■ **Source document**
--- START ---

Bookmark and Share

Notice: On April 23, 2014, Statalist moved from an email list to a forum, based at

[Date Prev][Date Next][Thread Prev][Thread Next][Date Index][Thread Index]

Re: Re: st: -cluster measures- with Gower measure

Subject   Re: Re: st: -cluster measures- with Gower measure
Date   Mon, 20 Sep 2010 16:23:19 -0500

I previously wrote:

>> Generally I prefer the -matrix dissimilarity- command over the - 
>> cluster measures- command for obtaining dissimilarities.  If the  
>> dissimilarities Phil is after will fit in a Stata matrix, then - 
>> matrix dissimilarity- is the solution to use.

and Phil Schumm <> replied:

> I appreciate the advice.  In this case, the dataset is rather large  
> (i.e., with numbers of observations in the 50-75k range), and all I  
> need is to repeatedly sort the observations WRT their distance from  
> specific records taken from another dataset.  The -cluster measures-  
> command seemed well suited to this (I'm not too concerned about speed  
> here), but I'd of course welcome other suggestions.

You are right.  Comparing that many observations against a few
other observations, is best dealt with by -cluster measures-.
That is the situation the command was designed to best handle.

If you need a solution to your problem before Stata's fix that
will allow the -Gower- option for -cluster measures-, you might
loop over smaller chunks of your 50-75k observations and use the
-matrix dissim- command to get your results (use -if- or -in- to
restrict to a subset of observations) and then pull the results
from the resulting matrix for each chunk into the portion of the
new variable(s) you wish to create.

--- END ---

■ **Directions**
According to the Statalist message above, which command is best for comparing 50-75k observations against a few other observations?

■ **Supplied information**
--- START ---

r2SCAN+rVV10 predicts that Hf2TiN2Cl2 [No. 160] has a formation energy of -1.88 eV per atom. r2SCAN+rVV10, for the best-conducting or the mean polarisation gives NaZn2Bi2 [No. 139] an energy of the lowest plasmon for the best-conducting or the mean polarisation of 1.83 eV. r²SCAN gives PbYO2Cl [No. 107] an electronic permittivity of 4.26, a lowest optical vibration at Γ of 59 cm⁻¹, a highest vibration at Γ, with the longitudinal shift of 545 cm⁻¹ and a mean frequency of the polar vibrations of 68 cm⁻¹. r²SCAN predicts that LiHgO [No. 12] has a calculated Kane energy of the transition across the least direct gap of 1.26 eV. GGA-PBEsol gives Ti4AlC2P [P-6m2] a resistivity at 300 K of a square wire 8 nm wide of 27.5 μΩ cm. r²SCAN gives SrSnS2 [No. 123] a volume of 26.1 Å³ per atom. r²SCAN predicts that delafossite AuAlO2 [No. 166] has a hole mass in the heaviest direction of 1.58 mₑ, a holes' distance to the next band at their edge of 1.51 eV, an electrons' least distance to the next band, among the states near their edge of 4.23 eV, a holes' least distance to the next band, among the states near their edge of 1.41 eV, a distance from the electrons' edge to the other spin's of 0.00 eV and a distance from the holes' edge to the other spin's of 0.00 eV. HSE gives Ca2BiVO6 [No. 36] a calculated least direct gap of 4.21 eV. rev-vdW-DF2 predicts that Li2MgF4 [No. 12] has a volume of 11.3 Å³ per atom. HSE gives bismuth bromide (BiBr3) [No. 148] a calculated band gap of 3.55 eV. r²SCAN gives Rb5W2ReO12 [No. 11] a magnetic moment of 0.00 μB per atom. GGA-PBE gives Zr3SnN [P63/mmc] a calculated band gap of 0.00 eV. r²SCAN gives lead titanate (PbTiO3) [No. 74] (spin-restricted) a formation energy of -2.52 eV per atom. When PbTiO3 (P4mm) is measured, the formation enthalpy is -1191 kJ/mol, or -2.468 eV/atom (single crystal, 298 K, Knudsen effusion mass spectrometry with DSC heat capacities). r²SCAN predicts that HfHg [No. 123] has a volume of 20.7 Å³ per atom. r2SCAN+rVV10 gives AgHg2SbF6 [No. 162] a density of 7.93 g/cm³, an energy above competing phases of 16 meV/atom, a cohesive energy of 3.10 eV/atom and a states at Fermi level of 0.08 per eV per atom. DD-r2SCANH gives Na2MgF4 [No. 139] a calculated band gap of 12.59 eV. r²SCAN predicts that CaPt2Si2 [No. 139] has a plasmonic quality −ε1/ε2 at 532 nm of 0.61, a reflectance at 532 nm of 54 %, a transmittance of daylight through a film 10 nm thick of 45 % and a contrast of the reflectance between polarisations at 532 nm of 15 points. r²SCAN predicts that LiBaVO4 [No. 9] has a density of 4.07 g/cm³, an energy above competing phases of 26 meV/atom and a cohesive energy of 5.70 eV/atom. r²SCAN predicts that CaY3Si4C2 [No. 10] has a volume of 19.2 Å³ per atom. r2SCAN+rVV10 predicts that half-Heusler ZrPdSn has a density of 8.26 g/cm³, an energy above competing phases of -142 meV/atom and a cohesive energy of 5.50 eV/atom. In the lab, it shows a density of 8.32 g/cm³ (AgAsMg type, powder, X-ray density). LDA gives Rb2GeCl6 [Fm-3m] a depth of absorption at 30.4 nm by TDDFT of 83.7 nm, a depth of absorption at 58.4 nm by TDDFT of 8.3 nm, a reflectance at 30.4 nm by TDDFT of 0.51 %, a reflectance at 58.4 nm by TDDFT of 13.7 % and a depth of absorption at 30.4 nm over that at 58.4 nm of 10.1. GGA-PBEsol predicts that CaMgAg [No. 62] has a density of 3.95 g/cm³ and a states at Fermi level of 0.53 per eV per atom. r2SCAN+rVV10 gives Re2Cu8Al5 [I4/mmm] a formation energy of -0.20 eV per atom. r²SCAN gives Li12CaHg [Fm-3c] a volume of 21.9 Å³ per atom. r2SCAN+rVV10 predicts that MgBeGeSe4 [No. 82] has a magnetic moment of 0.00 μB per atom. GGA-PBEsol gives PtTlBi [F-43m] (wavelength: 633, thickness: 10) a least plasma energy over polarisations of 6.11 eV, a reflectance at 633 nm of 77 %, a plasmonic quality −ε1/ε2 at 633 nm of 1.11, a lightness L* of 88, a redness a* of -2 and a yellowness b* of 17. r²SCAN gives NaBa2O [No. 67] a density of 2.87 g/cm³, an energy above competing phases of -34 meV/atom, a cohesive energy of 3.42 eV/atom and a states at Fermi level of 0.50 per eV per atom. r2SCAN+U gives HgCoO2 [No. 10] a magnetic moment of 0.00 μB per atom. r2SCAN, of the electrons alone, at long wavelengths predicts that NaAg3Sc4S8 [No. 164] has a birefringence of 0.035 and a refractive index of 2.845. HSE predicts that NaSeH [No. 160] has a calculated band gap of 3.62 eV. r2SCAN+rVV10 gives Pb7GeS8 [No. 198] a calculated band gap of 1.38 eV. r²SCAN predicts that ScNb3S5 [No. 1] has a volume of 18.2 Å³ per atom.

--- END ---

■ **Answer to this problem**
The -cluster measures- command.